Growth Beyond "Likes"
During my 20s I was guilty of one common mistake that many overambitious young adults are also guilty of doing.
As a college student I fell into the trap of over-committing myself to activities, organizations, people and events in order to be liked and to feel important. I chose to involve myself in numerous activities in order to maintain a full calendar. I thought that being everyone's friend or acquaintance was the fast track to success. It seemed as if the most successful student leaders were the ones who navigated several social circles, juggling involvement in 5 or 6 duties at the same time and constantly running from meeting to meeting. I saw them as my role models for success. They commanded respect from their peers, received public popularity, and appeared to be on top of the world.
I wanted the same accolades so I attempted to become just what I saw.
I thought that the secret to success was being liked.
I learned the hard way that simply seeking 'likes' is not the most important factor in the path to success. It was during my most difficult days when I discovered that the circle of true friendship is small.
As the world of social media likes and shares consumes our lives, I recognize that there is a temptation to fall into this need for approval and popularity. The facade of affirming the social avatar disconnects us from our true selves. After the revisions, filters, edits, and layers we lose sight of who is really hiding behind our social mask.
When we are more interested in which events we are invited to and devalue the importance of building quality relationships, we may find ourselves caught within a spider web of deception.
I have experienced this dynamic a few times in my own life. It was when I realized that my priority to please others, stand out in timelines and be on every VIP list was not pushing me closer to self-acceptance and purpose. As a matter of fact, the more I played into the game of a socialite, I found myself alone with a stranger. However, I soon discovered that the stranger was me.
Learning from changes.
Like many other young adults, I learned the hard reality that plans will inevitable change. There will even be some (possibly many) moments when you will indeed fail. During those humbling moments when it seems that the world has come to an end because your ideal plan didn't work out the way you originally designed is where the growing pains intensify.
I have to admit that I never expected to feel so many gut wrenching and hard moments. Through my own path of self-discovery and growth, I learned that in order to survive I had to learn how to be authentic. This included both in reality and the virtual world.
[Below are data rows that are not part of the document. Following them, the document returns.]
Compound	Symmetry	Functional	Result
Ta6Al7	R-3m	ML-r2SCAN, from the Fermi surface	average unscreened plasma frequency 3.3 eV
Ba1 Bi2 Ga1	P4/mmm	ML-r2SCAN+rVV10	Drude plasma frequency 5.8 eV
Al6 Au12 La1	R-3m	ML-DFT-r2SCAN	Drude plasma frequency 4.3 eV
Mg2 Pd1 Pt12 Sn1	P4/mmm	ML-DFT-r2SCAN	Drude plasma frequency 4.6 eV
Hf4Zr4Sb3N2	P-3m1	ML-DFT-r2SCAN	Drude plasma frequency 2.9 eV
Y3Fe2Sn4	C2/m	ML-DFT-r2SCAN	Drude plasma frequency 1.8 eV
TaNb2Ru5B2	P4/mbm	ML-DFT-r2SCAN	Drude plasma frequency 2.9 eV
B2 In1 Sc3	P6<sub>3</sub>/mmc	ML-DFT-r2SCAN	Drude plasma frequency 4.2 eV
Ti3NbTe8	R-3m	ML-r2SCAN+rVV10	Drude plasma frequency 2.6 eV
TaLi2Sb2	P4/nmm	ML-DFT-r2SCAN	Drude plasma frequency 4.0 eV
ordered HoSb<sub>0.2</sub>As<sub>0.8</sub>	I4/m	ML-r2SCAN+rVV10	Drude plasma frequency 2.1 eV
Co1 Na2 Sn5	C2	ML-DFT-r2SCAN	Drude plasma frequency 2.2 eV
Ca2LiAu3	Cm	ML-DFT-r2SCAN	Drude plasma frequency 4.3 eV
Cr3 In2 Mo1 Os1 V1	Fmm2	ML-r2SCAN, from the Fermi surface	average unscreened plasma frequency 2.1 eV
Ir1 Mg1 Ru12 Y4 Zr9	P-4m2	ML-DFT-r2SCAN	Drude plasma frequency 4.4 eV
Sc4RuPd2Sn	R-3m	ML-DFT-r2SCAN	Drude plasma frequency 3.5 eV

Estimates, from a fitted model

For each compound: ML-estimated volume per atom V₀ [Å³ per atom]; ML-estimated elastic modulus [GPa]; ML-estimated coefficient of thermal conductivity [W/(m K)]; ML-estimated Debye temperature [K]; ML-estimated highest optical mode frequency [THz]
In₅P₄H₆O₂₀: 10.8 106 3.90 433 75
GdCeAu2: 24 71 12.5 159 4.0
rhombohedral K₃Fe(OH)₆ [No. 167]: 11.5 40.9 1.82 349 79
RbSSeFO₅: 15.9 30.9 1.00 243 36
Si₀.₅₃Ge₀.₄₇: 21 144 96 474 14
Cs₂Ir₆BS₁₉: 21 66 5.1 227 19
K₀.₉₉Cs₀.₀₁I: 44 14.5 2.26 128 3.1
LiYbTe₂: 28 48.5 1.29 179 6.2
OBr: 22 14.8 2.15 139 22
Li₇Cd₃Si₃SbO₁₅: 11.1 111 2.61 477 28
LiCdNO₄: 11.6 51 1.69 319 40
K2La4Na2O13Ta2: 15.7 108 1.42 357 23
Y₆RhBi₂: 28 77 2.14 206 5.1
Ca₅Ge₆Rh₆: 19.5 111 8.3 289 8.3
MgNdRh: 22 69 12.7 217 7.6
Sr₃LiCuAsO₇: 13.5 112 1.82 393 26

Rh(001)/ZrO2(100) (polar orthorhombic hafnia type) | ML-r2SCAN+rVV10 (remark: this method failed a lab check) | work of adhesion (lesser of the work of separation and twice the metal surface energy): 1.83 J/m^2
ordered Rb1.5Na0.5PtO3 [C2/m] | ML-r2SCAN | r2SCAN band gap without spin-orbit coupling: 1.88 eV
CaAuSb [Pnma] | ML-r2SCAN | Debye temperature from the mean lattice vibrational frequency: 212 K
Li4Sr3Ge2N6 [C2/m] | ML-r2SCAN | B/G ratio: 1.54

Properties predicted by machine learning for known or invented materials (not first-principles results)

[ML-r²SCAN] orthorhombic Tl4 Zn5 [Immm]: lightness in the CIE L*a*b* color space = 91.0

I started doing the hard work of revealing my own truth to myself first and then to my circle of trust. Parker Palmer's book, A Hidden Wholeness, taught me the importance of discovering my inner peace through caring for my soul. This type of self-care allows us to exercise the gifts of the Spirit as we pursue a life that is rewarding. It helps us to breathe when goals and plans don't fall into place when we think that they should.
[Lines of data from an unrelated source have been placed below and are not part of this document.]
Estimates, from a fitted model

# ML-estimated formation enthalpy [eV atom⁻¹]; ML-estimated melting point [K]; ML-estimated total thermal conductivity [W/(m K)]
CoPd5, -0.03 1559 63
VH3, -0.06 991 26
Nb7Fe6, -0.09 1728 8
Ca2CoSbO6, -2.4 1954 3.3
EuBr2, -2.4 1044 1.0
GaBMo, -0.36 1813 27
ReH4AsO4, -1.0 566 2.1
In2WO6, -2.0 1892 10
CaPrAlSO7, -3.0 1540 1.9
Ag17Si4, 0.04 983 47
CsGaO2, -2.1 1634 3.1
KReSe4, -0.55 868 1.3
C6S6, 0.37 217 7.1
Li2SeO3, -1.8 904 2.0
CoI3, -0.26 564 1.1
Ir3Pb, 0.12 1728 12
| Formula | Method | Interface energy E_int [J m-2] |
|---|---|---|
| PdZn/4H-SiC (000-1) contact | ML-r²SCAN | 1.69 |
| CaSi2/BeTe (001) contact | ML-r²SCAN | -0.70 |
| Nb5Sb4/H-terminated diamond (100) contact | ML-r²SCAN | 1.22 |
| Y3Au2/Cd2SeTe (110) contact | ML-r²SCAN | -1.40 |
| YPt2/AlGaSb2 (001) contact | ML-r²SCAN | 0.25 |
| C49-TiSi2/CdZnTe2 (001) contact | ML-r²SCAN | 0.79 |
| PtSi/GaSb (100) contact | ML-r²SCAN | 0.48 |
| VGe2/AlGaAs2 (001) contact | ML-r²SCAN | 1.15 |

Approximate values from a learned model for materials that may not exist (not first-principles results):

SnBi6Sc5 in Immm by ML-r2SCAN => reflectance (λ = 550 nm) 54.0 %
V4Ce2N in P21/m by ML-r2SCAN+rVV10 => average volume per atom 16.7 Å^3/atom
In5Sc6Th3Si8 in Pm-3m by ML-r2SCAN => ε2 at 3 eV excluding the intraband (Drude) term 15.2
ZnPtTi in Cmcm by ML-r2SCAN => cohesion energy 4.73 eV/atom
MnAg2SrSb2O8 in P-3 by ML-r2SCAN+U => Poisson's ratio (μ) 0.374
ZnMg6CaO8 in P4/mmm, T = 300 K by ML-r2SCAN => κL 9.7 W/m-K
GaCrMoO6 in P42nm by ML-r2SCAN+U shifted to the HSE06 gap => long-wavelength birefringence 0.084
Au5Sn4Y in P4/mmm by ML-r2SCAN => mass density 11.4 g/cm3
Co3TiLa2Si4 in P-4m2 by ML-r2SCAN => ρ0λ product 22.2 ×10⁻¹⁶ Ω m²
In2MnTe3S in P1 by ML-r2SCAN+rVV10 => logarithmic derivative of the magnetic moment with respect to volume 0.07
Bi6Sc5HoTeSe13 in Cmcm by ML-r2SCAN => lowest bare plasma energy over all polarisations 0.56 eV
InAg2RbCl6 in R3 by ML-r2SCAN+rVV10 shifted to the HSE06 gap => νd 28.2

Even if you have felt the pressures of not living up to the person others said you would become at this stage. Maybe you are worried that you haven't achieved everything you wanted. It's even possible that you have become the master of disguise on your social media platforms.
“Our deepest calling is to grow into our own authentic self-hood, whether or not it conforms to some image of who we ought to be. As we do so, we will not only find the joy that every human being seeks--we will also find our path of authentic service in the world.”
― Parker J. Palmer
Doing the Inner Work
The good news is that there is redemption for all of us who desire to live free, brave and true.
It took me hitting rock bottom and being alone to realize that living to be liked by others would not sustain me. I had to live for a different reason if I wanted to be able to endure this marathon of achieving my own greatness and walking in my purpose. I decided to search deep within myself to care for my brokenness and to find joy in the process.
I do this by committing myself daily to finding God's truth for my life. As a Christ-follower, I believe that my complete identity is in found in the One who sees me with all of my weaknesses, strengths, secrets, wounds, failures, successes, hopes, dreams, doubts, questions, and fears. It is because I know that God sees me with love and compassion that I have the courage to be myself. In Christ, I know that I am supported, loved, valued, encouraged and safe. This is the reality I seek. This is the place where I believe to be my sweet spot.
This is not an attempt to glamorize my struggle and package it as if I don't continue to struggle. Trust, there are some days when I have more not-so-pretty language to describe my frustrations with the process of life. I am aware of the complexities of growing older and not yet reaching achievement. However, I am choosing to stay on the course and not let this process consume me.
My challenge to you is to do the same.
Fall in love with your dreams and the reality you have in Christ so that you can find the peace that comes with being whole. You might just find the strength to be exactly what you need to make it through today.